Who’s watching you work?
One must-read piece story every weekday, plus what makes it great.
All around us, jobs are changing. At the edges, the system nibbles away at the nature of work— with zero-hour contracts, at-will employment, reductions in benefits and drubbing of expectations. From the middle, the lines between work and not-work are disappearing thanks to our always-on, constantly-connected lives. Oh, and then there’s measurement.
By Esther Kaplan, Harper’s
For every driver within his purview, [Rose’s Supervisor] can monitor a neighborhood map with the driver’s route traced in teal and the stops marked and numbered. Another window shows a complete list of addresses on the route and the number of packages per address. A third window shows the driver’s speed, whether the engine is off or on, whether the bulkhead — the massive, rolling rear door — is open or closed, whether the seat belt is engaged, whether the driver is backing up, and more. In the center of the screen, a fourth window shows the number of minutes allotted per stop and whether the driver is under or over that target.

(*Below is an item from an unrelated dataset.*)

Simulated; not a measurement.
{"material": "amorphous SiO₂/largely crystalline HfO₂ with an oxide layer of 75% Y and 25% Eu", "family": "dipole layers between amorphous silica and largely crystalline hafnia", "design": {"dopant": "Y", "codopant": "Eu", "share": 25}, "added_cations_1e14_per_cm2": {"Eu": 1.81, "Y": 5.44}, "method": "Learned potentials made this structure. NEP89 quenched the two films, and PET-MAD relaxed them, and then, with every mass set to 25 u, melted the middle of the stack at 5000 K, held it at 3200 K for 4.5 ps, cooled it to 1400 K in 9 ps and then to 100 K, and relaxed it. r²SCAN in VASP at 420 eV (PAW, Γ point, dipole correction) then relaxed it for up to 12 steps, towards 0.12 eV/Å. Atoms tagged 0 stayed where the potentials put them, and those tagged 2 moved as one body. A threshold shift is the vacuum step of a blank, which is the same stack with a layer of HfO₂, less this stack's. The learned potential is poor for open 4f shells, so it melted Y in place of Eu, and only the DFT relaxation tells the two apart. There Eu is trivalent, with its 4f electrons held in the core, so their levels are left out of the gap. Our DFT code has no PAW file of Eu, Gd or Yb with 4f in the core, so VASP calculated these cells. The undoped ones are our DFT code's.", "check_against_measurements": "This method missed its check: for six elements, differences between mean shifts were 0.32 V off, where 0.25 was allowed and predicting no change gives 0.44. That supports a large change's direction, and not its size. The other quantities are unchecked. No measured shift was compared for Eu. Measured with Y alone, in other stacks: −0.14 V for 0.1 nm of its oxide, and −0.22 V for 0.7 nm (Zheng et al., IEEE Transactions on Electron Devices, 2022).", "limits": "There is no silicon channel, gate metal or fixed charge, and the layer was put at the interface by hand. The potentials have no explicit long-range electrostatics. PET-MAD's energies favour large dipoles more than r²SCAN's do, so it probably exaggerates differences between layers. The slab's free faces can set its gap. The melt's height is fixed by an assumed volume for each oxide, which the added thickness mostly repeats.", "note": "This is one small glass. Its step scatters from glass to glass by 0.6 to 1.2 V, depending on the layer, so only the mean of many is a prediction. A state's shares are of its weight inside VASP's PAW spheres, and another division would give other shares.", "zero_of_the_shifts": "The blank only adds HfO₂ to HfO₂, which should shift nothing, yet its vacuum step lies 0.26 ± 0.05 V from that of the stack with no layer, for an unknown cause. So the zero of these shifts is unsure by about that much, and those from the blank were mostly more negative than the measured ones.", "threshold_shift_of_all_cells_V": {"mean": -0.601, "standard_error": 0.073, "cells": 128, "mean_from_the_stack_with_no_layer": -0.336}, "r2SCAN": {"vacuum_step_hafnia_less_silica_eV": -0.386, "slab_gap_eV": 4.092, "highest_filled_state_shares": {"O": 0.87, "Si": 0.0, "Hf": 0.1, "Y": 0.02, "Eu": 0.0}, "lowest_empty_state_shares": {"O": 0.38, "Si": 0.14, "Hf": 0.17, "Y": 0.25, "Eu": 0.05}, "threshold_shift_V": -0.411, "largest_force_left_eV_per_angstrom": 0.104, "dopants": {"Eu": {"effective_coordination_number": 5.74, "oxygen_bond_angstrom": 2.336, "share_of_its_oxygens_on_Si": 0.17, "share_of_its_oxygens_on_Hf": 0.67}, "Y": {"effective_coordination_number": 5.16, "oxygen_bond_angstrom": 2.244, "share_of_its_oxygens_on_Si": 0.2, "share_of_its_oxygens_on_Hf": 0.6}}, "Si_O_Si_bridges": 48, "oxygens_on_one_Si": 2, "O_O_bonds": 0}, "structure_from_the_learned_potentials": {"cell_angstrom": [10.5, 10.5, 29.0], "elements": "O Si O O Si O O O Si O O O Si Si O O Si O O Si Si Si O O O O O O O Si Si O O Si O Si Si O Si O O O O O O O Si O O Si O Si O Si O Si O O O Si O O O Si O O Si Si O O O O O O Hf O O Hf O Hf O Hf O O Hf O O O O O O Hf O O Hf Hf O O Hf O Hf O O O O O O Hf Hf Hf O Hf O Hf Hf O Hf O O O O Hf O O O Hf Hf O O Hf O O O Hf O O Hf O O O Hf O O O Y Eu O O O O O O Y Y Y O O Eu O Y O O Y O", "tags": "11101001111001111000000001101101110011010000100011111010011010010000101122212222121121212211212111112211211111222112112211221221122212111222122111111111111111111111", "positions_angstrom": [[0.443, 8.644, 12.276], [9.803, 9.697, 11.849], [5.972, 6.169, 9.048], [5.727, 4.44, 7.233], [4.152, 8.29, 11.438], [9.86, 3.636, 5.833], [4.069, 10.345, 7.572], [7.737, 7.904, 10.531], [0.851, 1.757, 11.742], [6.844, 3.854, 9.6], [5.469, 8.03, 12.348], [3.89, 1.062, 5.229], [5.192, 7.603, 6.017], [6.197, 0.964, 10.806], [0.848, 4.74, 9.901], [3.186, 5.815, 9.109], [1.57, 6.086, 9.251], [2.062, 2.992, 5.582], [9.553, 6.292, 5.991], [6.739, 4.906, 8.39], [4.602, 10.347, 6.026], [10.162, 10.208, 6.459], [0.714, 2.523, 7.769], [4.682, 3.587, 5.145], [3.867, 2.398, 7.488], [7.69, 7.439, 13.094], [2.348, 1.468, 12.216], [0.279, 1.008, 5.662], [8.934, 2.329, 9.073], [8.524, 8.68, 9.334], [3.622, 2.554, 5.868], [1.273, 7.203, 10.391], [4.928, 1.463, 11.719], [7.137, 8.534, 11.981], [6.201, 0.14, 6.194], [4.479, 6.776, 8.861], [1.32, 7.251, 12.146], [0.631, 1.539, 10.176], [4.22, 1.172, 8.514], [3.196, 1.068, 9.76], [7.399, 4.626, 5.257], [4.439, 8.884, 5.319], [8.222, 4.952, 7.704], [5.248, 6.187, 5.222], [5.698, 1.206, 9.247], [1.017, 6.368, 7.698], [5.783, 4.693, 5.64], [9.318, 7.638, 8.327], [10.377, 7.08, 16.112], [0.062, 4.554, 11.309], [3.473, 9.73, 11.663], [3.511, 0.803, 11.334], [8.392, 9.677, 12.646], [8.778, 4.847, 6.157], [6.459, 9.937, 11.168], [7.301, 9.563, 6.696], [8.658, 9.953, 5.918], [8.998, 4.183, 11.041], [3.067, 7.222, 12.083], [10.303, 7.266, 7.082], [7.473, 1.927, 11.19], [10.142, 0.188, 8.013], [4.367, 7.405, 7.387], [8.098, 3.086, 10.228], [7.586, 9.566, 8.299], [0.325, 8.695, 6.428], [10.347, 1.604, 8.78], [0.586, 2.57, 6.154], [0.397, 5.796, 12.325], [6.732, 8.081, 6.294], [9.524, 9.647, 10.249], [4.383, 8.02, 9.883], [8.733, 9.459, 21.841], [5.234, 6.736, 22.04], [1.735, 8.21, 23.426], [3.44, 8.16, 19.688], [3.476, 1.814, 23.85], [10.48, 0.374, 22.32], [5.227, 4.207, 21.843], [10.481, 5.623, 22.327], [7.012, 8.04, 19.926], [5.236, 8.209, 23.43], [3.578, 5.376, 20.238], [7.04, 3.105, 16.433], [6.982, 0.372, 22.327], [2.956, 4.808, 15.156], [6.98, 1.812, 23.855], [1.487, 2.523, 18.624], [10.484, 9.505, 23.793], [1.732, 6.736, 22.038], [8.42, 5.092, 18.109], [8.426, 3.992, 19.797], [1.73, 1.486, 22.034], [7.036, 0.051, 20.103], [8.728, 2.959, 23.431], [1.654, 9.172, 19.684], [3.399, 0.102, 20.247], [2.053, 5.562, 18.304], [3.341, 1.386, 18.708], [3.44, 7.58, 16.09], [1.728, 2.958, 23.427], [6.987, 9.506, 23.803], [1.538, 7.957, 17.918], [6.763, 2.85, 19.62], [3.483, 7.066, 23.85], [1.809, 0.039, 17.985], [5.129, 5.384, 17.956], [5.107, 4.025, 19.652], [0.02, 1.128, 18.128], [3.536, 6.982, 18.028], [10.48, 1.811, 23.851], [3.482, 5.623, 22.325], [8.733, 6.736, 22.039], [9.003, 3.656, 16.626], [1.895, 4.188, 19.743], [8.731, 1.489, 22.037], [0.068, 6.427, 18.135], [5.027, 0.203, 18.253], [3.486, 9.508, 23.801], [10.485, 7.063, 23.854], [3.504, 2.834, 20.14], [8.764, 9.121, 19.766], [5.239, 9.456, 21.845], [5.232, 1.485, 22.041], [6.864, 5.372, 20.139], [8.735, 8.21, 23.427], [6.981, 5.621, 22.328], [10.451, 5.032, 20.001], [8.791, 7.658, 18.23], [3.481, 0.372, 22.324], [6.971, 4.254, 23.804], [1.738, 9.457, 21.84], [0.178, 4.709, 16.967], [5.228, 2.96, 23.429], [5.375, 7.966, 18.095], [0.03, 0.165, 20.089], [5.311, 9.291, 19.693], [8.722, 4.208, 21.846], [6.985, 7.062, 23.855], [1.728, 4.207, 21.844], [6.927, 6.662, 18.34], [10.473, 4.254, 23.8], [3.477, 4.257, 23.801], [10.331, 0.688, 12.445], [3.883, 6.553, 14.215], [8.958, 0.844, 14.549], [7.468, 0.118, 15.821], [0.556, 3.272, 12.212], [5.564, 5.189, 14.4], [4.58, 2.763, 17.868], [7.231, 6.875, 16.27], [0.039, 7.992, 19.968], [1.39, 8.563, 15.747], [0.785, 5.277, 14.92], [8.5, 8.721, 16.278], [9.983, 1.894, 16.248], [10.167, 9.78, 15.268], [6.939, 1.257, 17.91], [9.192, 4.359, 14.737], [4.934, 4.05, 16.144], [8.909, 10.267, 18.053], [9.11, 2.541, 18.577], [7.556, 5.852, 14.385], [1.613, 7.171, 13.927]]}, "structure_after_r2SCAN": {"cell_angstrom": [10.5, 10.5, 29.0], "elements": "O Si O O Si O O O Si O O O Si Si O O Si O O Si Si Si O O O O O O O Si Si O O Si O Si Si O Si O O O O O O O Si O O Si O Si O Si O Si O O O Si O O O Si O O Si Si O O O O O O Hf O O Hf O Hf O Hf O O Hf O O O O O O Hf O O Hf Hf O O Hf O Hf O O O O O O Hf Hf Hf O Hf O Hf Hf O Hf O O O O Hf O O O Hf Hf O O Hf O O O Hf O O Hf O O O Hf O O O Y Eu O O O O O O Y Y Y O O Eu O Y O O Y O", "tags": "11101001111001111000000001101101110011010000100011111010011010010000101122212222121121212211212111112211211111222112112211221221122212111222122111111111111111111111", "positions_angstrom": [[0.459, 8.698, 12.168], [9.803, 9.722, 11.764], [5.975, 6.168, 9.054], [5.727, 4.44, 7.233], [4.117, 8.26, 11.398], [9.86, 3.636, 5.833], [4.069, 10.345, 7.572], [7.732, 7.875, 10.513], [0.815, 1.776, 11.743], [6.803, 3.814, 9.568], [5.464, 7.902, 12.221], [3.89, 1.062, 5.229], [5.192, 7.603, 6.017], [6.146, 0.931, 10.802], [0.859, 4.69, 9.818], [3.201, 5.79, 9.098], [1.582, 6.05, 9.21], [2.062, 2.992, 5.582], [9.553, 6.292, 5.991], [6.739, 4.906, 8.39], [4.602, 10.347, 6.026], [10.162, 10.208, 6.459], [0.714, 2.523, 7.769], [4.682, 3.587, 5.145], [3.867, 2.398, 7.488], [7.629, 7.542, 13.202], [2.302, 1.432, 12.228], [0.279, 1.008, 5.662], [8.889, 2.257, 9.028], [8.516, 8.666, 9.32], [3.622, 2.554, 5.868], [1.228, 7.194, 10.291], [4.898, 1.46, 11.731], [7.092, 8.509, 11.946], [6.201, 0.14, 6.194], [4.479, 6.776, 8.861], [1.219, 7.234, 12.018], [0.639, 1.583, 10.164], [4.22, 1.172, 8.514], [3.199, 1.056, 9.765], [7.399, 4.626, 5.257], [4.439, 8.884, 5.319], [8.222, 4.952, 7.704], [5.248, 6.187, 5.222], [5.692, 1.207, 9.243], [1.017, 6.368, 7.698], [5.783, 4.693, 5.64], [9.318, 7.638, 8.327], [10.01, 6.882, 15.669], [0.005, 4.527, 11.185], [3.488, 9.716, 11.69], [3.479, 0.784, 11.345], [8.352, 9.65, 12.463], [8.778, 4.847, 6.157], [6.364, 9.901, 11.162], [7.301, 9.563, 6.696], [8.658, 9.953, 5.918], [8.96, 4.107, 10.935], [2.989, 7.22, 11.976], [10.303, 7.266, 7.082], [7.438, 1.878, 11.182], [10.142, 0.188, 8.013], [4.367, 7.405, 7.387], [8.046, 3.008, 10.173], [7.586, 9.566, 8.299], [0.325, 8.695, 6.428], [10.347, 1.604, 8.78], [0.586, 2.57, 6.154], [0.159, 5.842, 12.099], [6.732, 8.081, 6.294], [9.52, 9.655, 10.172], [4.338, 8.05, 9.831], [8.215, 9.131, 21.239], [4.716, 6.409, 21.438], [1.217, 7.883, 22.824], [2.955, 7.854, 19.259], [2.958, 1.487, 23.247], [9.963, 0.046, 21.717], [4.709, 3.879, 21.241], [9.963, 5.295, 21.724], [6.552, 7.706, 19.374], [4.718, 7.882, 22.828], [3.083, 5.069, 19.617], [6.696, 2.625, 15.658], [6.464, 0.045, 21.725], [2.598, 4.546, 14.768], [6.462, 1.484, 23.253], [0.974, 2.131, 18.059], [9.966, 9.178, 23.191], [1.214, 6.408, 21.436], [7.812, 4.691, 17.547], [7.921, 3.622, 19.222], [1.212, 1.159, 21.432], [6.503, -0.285, 19.532], [8.21, 2.631, 22.828], [1.154, 8.88, 19.162], [2.817, -0.178, 19.66], [1.541, 5.167, 17.737], [2.838, 1.029, 18.089], [3.003, 7.308, 15.838], [1.21, 2.63, 22.825], [6.469, 9.178, 23.201], [1.105, 7.582, 17.548], [6.256, 2.519, 19.036], [2.965, 6.738, 23.247], [1.314, -0.342, 17.351], [4.675, 4.957, 17.39], [4.628, 3.684, 19.072], [-0.497, 0.757, 17.478], [3.042, 6.56, 17.71], [9.962, 1.484, 23.249], [2.964, 5.295, 21.722], [8.215, 6.409, 21.437], [8.548, 3.405, 16.1], [1.364, 3.806, 19.14], [8.213, 1.162, 21.435], [-0.414, 6.187, 17.67], [4.457, -0.251, 17.689], [2.968, 9.181, 23.199], [9.967, 6.736, 23.252], [3.014, 2.524, 19.465], [8.254, 8.803, 19.173], [4.721, 9.129, 21.242], [4.714, 1.158, 21.439], [6.36, 5.034, 19.582], [8.217, 7.882, 22.825], [6.463, 5.294, 21.726], [9.932, 4.709, 19.422], [8.283, 7.317, 17.638], [2.963, 0.045, 21.722], [6.453, 3.927, 23.202], [1.22, 9.13, 21.238], [-0.352, 4.486, 16.494], [4.71, 2.633, 22.827], [4.867, 7.518, 17.654], [-0.454, -0.174, 19.493], [4.823, 8.903, 19.148], [8.204, 3.881, 21.244], [6.468, 6.735, 23.253], [1.21, 3.88, 21.242], [6.456, 6.305, 17.798], [9.956, 3.927, 23.198], [2.959, 3.93, 23.199], [10.243, 0.721, 12.357], [3.589, 6.339, 14.049], [8.361, 0.758, 14.192], [6.906, -0.324, 15.27], [0.561, 3.318, 12.156], [5.174, 4.858, 13.827], [4.182, 2.294, 17.217], [6.721, 6.446, 15.718], [-0.496, 7.676, 19.421], [1.031, 8.449, 15.488], [0.434, 5.089, 14.564], [8.068, 8.319, 15.564], [9.63, 1.741, 15.719], [9.769, 9.665, 15.027], [6.376, 0.868, 17.335], [8.796, 4.182, 14.233], [4.553, 3.632, 15.541], [8.381, 9.961, 17.499], [8.653, 2.208, 18.016], [7.142, 5.556, 13.812], [1.416, 7.024, 13.704]]}, "run_times": ["melt and quench of 2 cells with the learned potential PET-MAD, 64 runs (164 atoms): 2,312 to 5,777 s each on 4 vCPUs (AMD EPYC, Intel Xeon).", "r²SCAN relaxation in VASP, 128 runs (164 atoms): 1,114 to 4,416 s each on 16 vCPUs (AMD EPYC, Intel Xeon).", "HSE06 single point in VASP, 4 runs (164 atoms): 1,417 to 2,151 s each on 16 vCPUs (AMD EPYC)."]}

I saw a video capture of a telematics report from a facility in Queens that made clear just how unrealistic those allotments are. Every few stops the driver beats his time by a second, or by nineteen seconds, or even by a minute. But more often than not, the driver goes over, by three minutes, or four, or even ten. As I watched, the driver’s cumulative over/under number kept creeping up, until it was north of four hours over. At the same time, safety measures, like seat-belt use, got spotty. A printout of the data from a single driver’s shift can be up to forty pages long. There might be a page dedicated to backing-up events, another for stop times, and so on. But sprinting to an apartment and slapping a delivery-attempt notice on the door without ringing the bell or waiting for someone to make it down a three-story walk-up — well, that’s a shortcut UPS’s telematics system would have no way of catching.

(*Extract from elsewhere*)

{"HSE06": 1.02, "DD-r²SCAN": 1.01, "HISS": 1.3, "r²SCAN": 0.81}, "distance_between_the_minima_u½Å": {"HSE06": 2.72, "DD-r²SCAN": 2.55, "HISS": 3.94, "r²SCAN": 2.53}, "longest_move_of_an_atom_Å": {"HSE06": 0.3, "DD-r²SCAN": 0.26, "HISS": 0.52, "r²SCAN": 0.28}, "states": [{"charge": -1, "net_spin_μB": 2, "structure_in_HSE06": "One F lies between the sites, with 1 Ge at 1.79 Å. A 4-fold site of Si is empty, 1.06 Å from the F.", "relaxation_energy_eV": {"HSE06": 0.16, "DD-r²SCAN": 0.15, "HISS": 0.18, "r²SCAN": 0.14}, "phonon_energy_meV": {"HSE06": 14, "DD-r²SCAN": 14, "HISS": 12, "r²SCAN": 14}, "Huang_Rhys_factor": {"HSE06": 12.0, "DD-r²SCAN": 11.0, "HISS": 16.0, "r²SCAN": 10.0}}, {"charge": -2, "net_spin_μB": 1, "structure_in_HSE06": "One F lies between the sites, with 1 Ge at 1.79 Å. A 4-fold site of Si is empty, 1.23 Å from the F.", "relaxation_energy_eV": {"HSE06": 0.15, "DD-r²SCAN": 0.14, "HISS": 0.24, "r²SCAN": 0.13}, "phonon_energy_meV": {"HSE06": 13, "DD-r²SCAN": 14, "HISS": 13, "r²SCAN": 13}, "Huang_Rhys_factor": {"HSE06": 11.0, "DD-r²SCAN": 10.0, "HISS": 19.0, "r²SCAN": 9.6}}], "electron_capture": {"reaction": "v_Si–F_i(-1) + e⁻ → v_Si–F_i(-2)", "centre": "repulsive", "energy_released_eV": {"HSE06": 0.07, "DD-r²SCAN": 0.08, "HISS": 0.05, "r²SCAN": -0.04}, "barrier_on_the_curves_eV": {"HSE06": 0.01, "DD-r²SCAN": 0.01, "HISS": 0.04, "r²SCAN": 0.06}, "Marcus's_barrier_eV": {"HSE06": 0.01, "DD-r²SCAN": 0.01, "HISS": 0.03, "r²SCAN": 0.06}, "absorbed_light_that_frees_the_carrier_eV": {"HSE06": 0.23, "DD-r²SCAN": 0.24, "HISS": 0.23, "r²SCAN": 0.1}, "direct_multiphonon_cross_section_at_300_K_cm²": {"HSE06": 1.1e-16, "DD-r²SCAN": 1.5e-16, "r²SCAN": 4.6e-18}, "its_range_among_the_hybrids_in_decades": 0.1, "in_HSE06": {"coupling_eV_per_u½Å": 0.01, "coupling_taken_at": "v_Si–F_i(-2)", "Sommerfeld_factor_at_300_K": 0.045, "coefficient_at_300_K_cm³_per_s": 2.3e-09, "cross_section_cm²": {"150 K": 4.5e-17, "450 K": 1.5e-16}, "its_activation_energy_near_300_K_eV": 0.02}}, "hole_capture": {"reaction": "v_Si–F_i(-2) + h⁺ → v_Si–F_i(-1)", "centre": "attractive", "energy_released_eV": {"HSE06": 1.02, "DD-r²SCAN": 1.01, "HISS": 1.3, "r²SCAN": 0.81}, "barrier_rests_on_an_extended_curve_in": "HSE06, DD-r²SCAN and r²SCAN", "barrier_on_the_curves_eV": {"HSE06": 1.55, "DD-r²SCAN": 1.53, "HISS": "not found, as too few points count", "r²SCAN": 1.2}, "Marcus's_barrier_eV": {"HSE06": 1.2, "DD-r²SCAN": 1.26, "HISS": 1.4, "r²SCAN": 0.88}, "emitted_light_eV": {"HSE06": 0.86, "DD-r²SCAN": 0.86, "HISS": 1.12, "r²SCAN": 0.68}, "its_width_at_0_K_eV": {"HSE06": 0.11, "DD-r²SCAN": 0.11, "HISS": 0.08, "r²SCAN": 0.1}, "doubts_on_the_cross_section": "In HSE06 the capture releases over three times its relaxation energy, where one vibration gives far too little, and other routes usually take over. An attractive centre often captures much faster through its hydrogen-like states.", "direct_multiphonon_cross_section_at_300_K_cm²": {"HSE06": "under 1e-24", "DD-r²SCAN": "under 1e-24", "r²SCAN": "under 1e-24"}, "in_HSE06": {"coupling_eV_per_u½Å": 0.011, "coupling_taken_at": "v_Si–F_i(-1)", "Sommerfeld_factor_at_300_K": 11.0}}, "agreement_between_methods": 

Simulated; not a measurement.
{"formula": "Si3N4", "space_group": "P31c", "property": "a dopant's or impurity's charge states, levels and formation energy", "of": {"defect": "Ir on Si's site", "site": ["Si", "6c", 0.082, 0.5124, 0]}, "series": ["Guests on Si's site in Si3N4 (P31c)", "Ir on Si's site in different crystals"], "results": {"r²SCAN": {"method": {"name": "r²SCAN supercell at one k-point, searched from several starting structures in PBEsol, corrected for its size, and set against HSE06's band edges", "program": "VASP 6.6.1 for the supercells and the alignment of the band edges, and our DFT code for the host's permittivities, gap in HSE06 and competing phases, with our own scripts for the search, the relaxations and the size correction", "known_error": "As it's run here, against 33 measured levels of 4d and 5d metals on a site (21 in Si or Ge), this method was 0.18 eV off on average, or 14% of the gap (35% at worst), and mostly too high, where guessing mid-gap is 26% off. Any that it didn't find in the gap (5) count as at its edge. That passed our mark. The tests of the method as it's run here weren't blind: the calculation, and our rules for which values count, were refined after results on those cases had been seen, though nothing was fitted to them. Formation energies were checked only for 8 interstitial 3d metals in Si, and were 0.43 eV (16%) from measured ones on average, and mostly too low.", "formation_energies": "They are VASP's, all lowered by 0.14 eV, which is our DFT code's difference from it on single points at a charge of 0, each with its own elements. That is because VASP's PAW files here are lighter."}, "values": {"host_band_gap_in_HSE06_eV": 6.13, "stable_charges": [2, 1, 0, -1, -2, -3, -4, -5], "transition_levels": [{"charges": "+2/+1", "above_valence_band_eV": 0.06, "below_conduction_band_eV": 6.07}, {"charges": "+1/0", "above_valence_band_eV": 2.3, "below_conduction_band_eV": 3.83}, {"charges": "0/-1", "above_valence_band_eV": 3.39, "below_conduction_band_eV": 2.74}, {"charges": "-1/-2", "above_valence_band_eV": 4.33, "below_conduction_band_eV": 1.8}, {"charges": "-2/-3", "above_valence_band_eV": 4.5, "below_conduction_band_eV": 1.63}, {"charges": "-3/-4", "above_valence_band_eV": 5.01, "below_conduction_band_eV": 1.12},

Kaplan’s thorough, detailed, exhaustive examination of the state of workplace monitoring — and the impacts it has on us all — is really worth digging through. The art of measurement, of big data, combined with the insistence on making every efficiency possible, means that we are living in a very strange society… even if we don’t realize it.
In terms of the writing, it’s not the most exciting read — it’s straight, unemotional in that way that complicated stories can sometimes be — but it is still, somehow, exciting to read. Maybe it’s because it’s reported to within an inch of its life, or perhaps it’s that it has that quality of making everything around you feel slightly different, forever.